It is senseless to begrudge a Mexican man or woman the ability to come to America and work for $5 an hour under the table for 16 hours a day just to provide a better life for his or her family. These people lay brick, cut grass, mix and carry concrete, place shingles on rooftops, rakes leaves, cook in kitchens, and work their fingers to the bone, all of which provides services to America. Most of these immigrants are hard workers, not criminals taking advantage of the system.

Would it not be more beneficial to America to allow these people to work on the books for a fair wage? After all, they would be contributing tax dollars directly to the American economy.

If undocumented Mexicans are willing to fight and work for this country, they are doing more than many of my contemporaries, who were born here and automatically assume that they have free rein to enjoy all of the amenities that America has to offer while contributing the bare minimum.
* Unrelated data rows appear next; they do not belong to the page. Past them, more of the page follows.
Calculated properties

Formula & Symmetry & System & Method & Remark & Result \\
\hline
MoF6 adsorbed on Si-terminated Mo5Si3(110) & - & - & detailed balance with unit sticking on RPBE//rev-vdW-DF2 & the same calculation in rev-vdW-DF2 missed its lab check on binding energies & log10 of the desorption rate constant in s⁻¹ (200 °C) 7.4; log10 of the desorption rate constant in s⁻¹ (300 °C) 8.8; log10 of the desorption rate constant in s⁻¹ (400 °C) 9.6 \\
bare Ru(0001) & - & H2 adsorbed on a full inhibitor layer of (dimethylamino)trimethylsilane (bound by SiMe3(NMe2) → SiC5H14N* + ½ H2; 1.9 per nm²), 1.57 nm² cell & r2SCAN+rVV10 & includes a rearrangement of the surface; the adsorbed molecule has a nearly broken bond & change in the cell's dipole moment on adsorption (positive if its positive end points outward) -0.06 e Å; change in work function on adsorption 0.05 eV; zero-point correction to the adsorption energy 0.11 eV; harmonic entropy of adsorption (250 °C, 1 bar) -114 J/(mol K) \\
amorphous In-Ga-Zn-O (In:Ga:Zn = 4:2:3) & - & O atom (bonded to 3 In and 1 Zn; 2.89 Å from the defect) at an O vacancy holding one H (charge +1; as H on metal; the missing O was bonded to 1 In, 1 Ga and 1 Zn; nearest metals Ga at 1.8 Å, In at 2.1 Å, Zn at 2.4 Å, In at 3.2 Å and Zn at 3.3 Å) & r2SCAN & not checked against measurements; a learned potential made the glass; without the cell's charged background, about 0.2 eV higher per unit of positive charge; with the core hole its sign may differ & initial-state O 1s binding-energy shift (relative to its element's mean in the defect-free film) 0.56 eV; initial-state O 1s binding-energy shift (relative to the same atom without the defect) 0.23 eV \\
the reaction CoH(PF2)(PF3)* → CoH(PF2)* + PF3* on Al/Co-terminated CoAl(110) & - & - & rev-vdW-DF2 & an earlier saddle may be higher & Co-F distance in the transition state (breaking bond) 4.48 Å; magnitude of the transition state's imaginary frequency (rigid slab) 92 cm-1; net Bader charge on the adsorbate in the transition state -1.43 e; zero-point correction to the forward barrier -0.04 eV \\
gaseous trimethoxo(pentamethylcyclopentadienyl)titanium (Ti(C5Me5)(OMe)3) & - & C atom (bonded to 3 C and Ti; one of 5 alike), isolated, in vacuum & RPBE ΔSCF on r2SCAN+rVV10 geometries & - & core-level C 1s binding energy (from the vacuum level, calibrated to one measured line) 289.50 eV; core-level C 1s binding-energy shift (relative to C bonded to 4 H in gaseous CH4) -1.34 eV \\
alpha-quartz silicon(IV) oxide & P3$_2$21, no. 154 & Cd dopant on a Si site, minimum-energy configuration at every charge state & DD-r2SCAN & the supercell may bias an open shell's anisotropy; not checked against measurements & slope of the formation energy with tensile biaxial strain in the (001) plane (charge -1, Fermi level at the valence band top) -129 meV/%; slope of the formation energy with tensile strain under uniaxial stress along [100] (charge -1, Fermi level at the valence band top, minimum over orientations) -89 meV/%; slope of the formation energy with tensile strain under uniaxial stress along [100] (charge -1, Fermi level at the valence band top, maximum over orientations) 8 meV/% \\
tetragonal In3 Ir1 & P4$_2$/mnm, no. 136 & r2SCAN lattice parameters and atomic positions & r2SCAN & - & ballistic conductance per area (across the (001) plane) 0.169 ×10¹⁵ S/m²; ballistic conductance per area (across the (100) plane) 0.143 ×10¹⁵ S/m²; ballistic conductance per area (across the (110) plane) 0.139 ×10¹⁵ S/m²; ballistic conductance per area (across the (101) plane) 0.150 ×10¹⁵ S/m²; ballistic conductance per area (across the (111) plane) 0.149 ×10¹⁵ S/m² \\
reduced-density amorphous InGaZnO$_4$ (ρ = 5.24 g cm⁻³) & - & O atom (bonded to 2 Ga and 1 Zn; 1.96 Å from the defect) at interstitial H (charge -1; as a hydroxyl; nearest metals Ga at 2.5 Å, Ga at 2.7 Å, In at 2.7 Å, Ga at 3.3 Å and Zn at 3.3 Å) & r2SCAN & such values missed their lab check; a learned potential made the glass; metals trap two of the electrons, and in HSE06 such forms are almost never as stable as charge +1; includes a lasting rearrangement of the glass & quadrupole coupling C_Q of ¹⁷O -3.82 MHz; field-gradient asymmetry η 0.64 \\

Undocumented Mexican workers have been demonized for far too long, and deporting all of them is impossible. Therefore, instead of ostracizing undocumented Mexican people, maybe we should allow them to openly have a life in America without the fear of jail or deportation. Both sides of the immigration debate stand to gain something from this. Those worried about undocumented Mexicans hiding in the shadows would have the benefit of more transparency in regard to the Mexicans who are here. Undocumented Mexicans would be able to participate in America's social contract, work, pay taxes, and earn citizenship. Employers would be allowed to employ this workforce freely, although they would have to increase pay to the minimum wage. Finally, there would be one less partisan political fight on Capitol Hill. The American people have been saturated with the political bickering resulting from this issue for long enough.